Another trend putting pressure on IT teams responsible for protecting corporate data and assets is the transition from public to private to hybrid and now multicloud. A decentralized IM system, supported with blockchain, will enable a more efficient orchestration of clouds, SaaS service, as well as the growing world of containers which require container management platforms like OpenShift.

The result – more data.

Decentralize or die?
So how do the economics work? Pricing for big enterprise systems is – as usual – big.

Identity Management in Red Hat Enterprise Linux is free as a component of the platform and not a separately licensable products.  Identity Management in Red Hat Enterprise Linux is a component of the platform and not a separately licensable product. Enterprises install Red Hat IdM on any Red Hat enterprise server and get support with a valid subscription.

With over a dozen vendor-locked solutions that build business around identity management services and integration with Active Directory requiring upfront and ongoing maintenance costs, enterprises are looking more closely at Linux – Red Hat – FreeIPA solutions.

And now they can look at those enhanced by a backend blockchain ready database.

The IM world will continue to grow and evolve, and Hathaway believes blockchain is the best answer to scalability and flexibility going forward.

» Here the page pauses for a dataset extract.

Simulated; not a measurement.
{"formula": "NdOF", "space_group": "R-3m", "property": "Seebeck coefficient against doping and temperature", "of": {"carriers": "holes"}, "method": {"name": "Boltzmann equation at a constant relaxation time, on HSE06's bands without spin–orbit coupling, as our own script fitted them to its levels and r²SCAN's", "program": "Our DFT code and BoltzTraP2 26.3.1", "known_error": "In our only tests with gaps over 1 eV in r²SCAN, on three oxides and TiCoSb, whose gaps reach 2.2 eV, it fell short of all 14 measured coefficients, typically by a third. Those tests were with spin–orbit coupling."}, "notes": ["BoltzTraP2 interpolated the bands from 113 k-points that symmetry leaves distinct, and misses further points near the edges by about 1 meV.", "Each mass is that of one parabolic band with as many holes and the same conductivity or Seebeck coefficient.", "While one sign of carrier conducts, the coefficient depends on how the relaxation time changes with energy, and not on its length. The second set of values has scattering in proportion to the density of states, which in doped crystals missed measurements by more, nearly always falling short, and sometimes had the wrong sign.", "Doping only moves the Fermi level in the static crystal's bands, which is crude at 10²¹ per cm³. Phonon drag and polarons are left out, and whether the crystal can be so doped or so heated isn't calculated.", "The remaining notes are on the crystal's structure and ground state.", "Nd is calculated as trivalent, with its 4f electrons held in the core, so their moment and levels are left out. Its PAW file is pslibrary's, regenerated with an added f projector that was set by agreement with VASP.", "The gap in r²SCAN is usually too narrow, but the 4f levels that are left out, above all Pr's and Tb's, can really lie inside a wide gap, and make the real one narrower still."], "caution": "Some of these results are doubtful; see the notes after them.", "values": {"net_doping_per_cm3": [1e+18, 1e+19, 1e+20, 1e+21], "seebeck_coefficient_microvolt_per_K": {"300 K": [709, 511, 312, 119], "600 K": [767, 569, 370, 173], "900 K": [798, 600, 402, 203]}, "seebeck_coefficient_with_scattering_by_density_of_states_microvolt_per_K": {"300 K": [703, 504, 306, 113], "600 K": [756, 558, 359, 160], "900 K": [781, 583, 384, 183]}, "seebeck_coefficient_by_axis_microvolt_per_K": {"a": {"300 K": [709, 511, 312, 119], "600 K": [767, 568, 370, 172], "900 K": [797, 599, 400, 202]}, "c": {"300 K": [724, 527, 329, 143], "600 K": [944, 746, 550, 376], "900 K": [1014, 816, 617, 413]}}, "conductivity_over_relaxation_time_1e18_per_ohm_m_s": {"300 K": [0.012, 0.12, 1.2, 11], "600 K": [0.011, 0.11, 1.1, 11], "900 K": [0.0098, 0.098, 0.97, 9.3]}, "conductivity_over_relaxation_time_by_axis_1e18_per_ohm_m_s": {"a": {"300 K": [0.017, 0.17, 1.7, 17], "600 K": [0.016, 0.16, 1.6, 16], "900 K": [0.015, 0.15, 1.4, 14]}, "c": {"300 K": [3.5e-05, 0.00035, 0.0035, 0.037], "600 K": [6e-05, 0.0006, 0.0061, 0.074], "900 K": [0.00014, 0.0014, 0.015, 0.18]}}, "fermi_level_below_the_valence_band_top_eV": {"300 K": [-0.16, -0.1, -0.04, 0.04], "600 K": [-0.36, -0.24, -0.12, 0.02], "900 K": [-0.58, -0.4, -0.22, -0.02]}, "conductivity_mass_in_electron_masses": {"300 K": [2.4, 2.4, 2.4, 2.5], "600 K": [2.6, 2.6, 2.6, 2.7], "900 K": [2.9, 2.9, 2.9, 3.0]}, "seebeck_mass_in_electron_masses": {"300 K": [5.3, 5.3, 5.2, 4.4], "600 K": [4.2, 4.2, 4.1, 3.8], "900 K": [3.5, 3.5, 3.5, 3.3]}, "highest_power_factor_over_relaxation_time_1e10_W_per_m_K2_s": {"300 K": 18, "600 K": 32, "900 K": 38}, "doping_at_that_power_factor_per_cm3": {"300 K": 5e+20, "600 K": 1e+21, "900 K": 1e+21}, "seebeck_coefficient_at_that_power_factor_microvolt_per_K": {"300 K": 168, "600 K": 176, "900 K": 203}, "gap_of_these_bands_eV": 6.03}, "structure": {"cell": {"a": 3.967, "c": 19.748}, "sites": [["Nd", "6c", 0, 0, 0.242], ["O", "6c", 0, 0, 0.1216], ["F", "6c", 0, 0, 0.3698]], "relaxed_in": "r²SCAN", "starting_structure": "a measured one from the Crystallography Open Database"}, "ground_state": {"method": "r²SCAN", "program": "our DFT code", "energy_above_hull_meV_per_atom": 0, "magnetic_order_without_4f_moments": "none"}, "notes_on_the_results": {"notes": ["The bands are r²SCAN's, corrected by a fit to HSE06's own levels at 58 k-points. Near the edges the fit misses a point that is left out of it by about 2 meV, on average.", "The bands have a gap of 6.03 eV, against a gap of 4.96 eV in r²SCAN. The 4f electrons of Nd are held in the core. That leaves out their moments, which would scatter the carriers, and their levels, which may lie in the gap and trap them.", "Within 0.3 eV of their top, the valence bands have maxima at a point near k = (0.33, 0.33, 0) (2 valleys) and at Γ (one valley, 0.29 eV lower). Here k is in the reciprocal axes of the conventional cell. Valleys with a barrier of under 15 meV between them count as one.", "These bands leave out spin–orbit coupling, which our DFT code can't give with the PAW files that we made to hold 4f in the core. It would change the coefficient wherever it splits or moves a band's edge. In VASP's r²SCAN, the bands have a gap of 4.91 eV with it, and a gap of 4.93 eV without.", "The values without an axis are for grains of all orientations side by side. It can conduct under 5% as well along c as it does at best, so the coefficient there is of little use.", "The highest power factor is sought among the dopings of 10¹⁷ to 10²¹ per cm³ that give the coefficient the carriers' own sign, and leave the Fermi level within 0.5 eV of the gap. At 900 K it is still rising at one of those limits."]}, "run_times": {"this_property": ["Our DFT code, r²SCAN single point with band energies, 4 runs (6 atoms, 108 k-points): from 5 s (bands at 10 k-points) to 7 s (bands at 76 k-points) on 4 vCPUs (AMD EPYC), summing to 24 s.", "Gaussian-process model of a hybrid's correction to the bands, 3 runs: 1 to 2 s each on 4 vCPUs (AMD EPYC), summing to 4 s.", "Our DFT code, HSE06 single point with band energies, 2 runs (6 atoms, 64 k-points, light settings): 76 s (bands at 20 k-points) and 94 s (bands at 28 k-points) on 16 vCPUs (AMD EPYC).", "BoltzTraP2, band interpolation and Boltzmann transport (6 atoms, 4 bands, 113 irreducible k-points): 5 s on 4 vCPUs (AMD EPYC).", "BoltzTraP2, band interpolation and search for valleys (6 atoms, 4 bands, 113 irreducible k-points): 2 s on 4 vCPUs (AMD EPYC).", "Together these used 48 vCPU-minutes."]}}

“As the economy improves we’ll continue to see increased consolidation, M&A, tech ecosystems sprouting up, vertical industry regulatory requirements coming online, and more,” he said. “No two IM deployments are alike, and by adopting an open and interoperable approach, enterprise and entire industries will start to see simplification through decentralization. Blockchain mirrors the move toward decentralization, but enterprises still need solid backend databases to manage the volume, and to be able to scale on demand without losing control of their data, or their partners or customers’ data. That’s why we’re so excited to be working with FreeIPA.”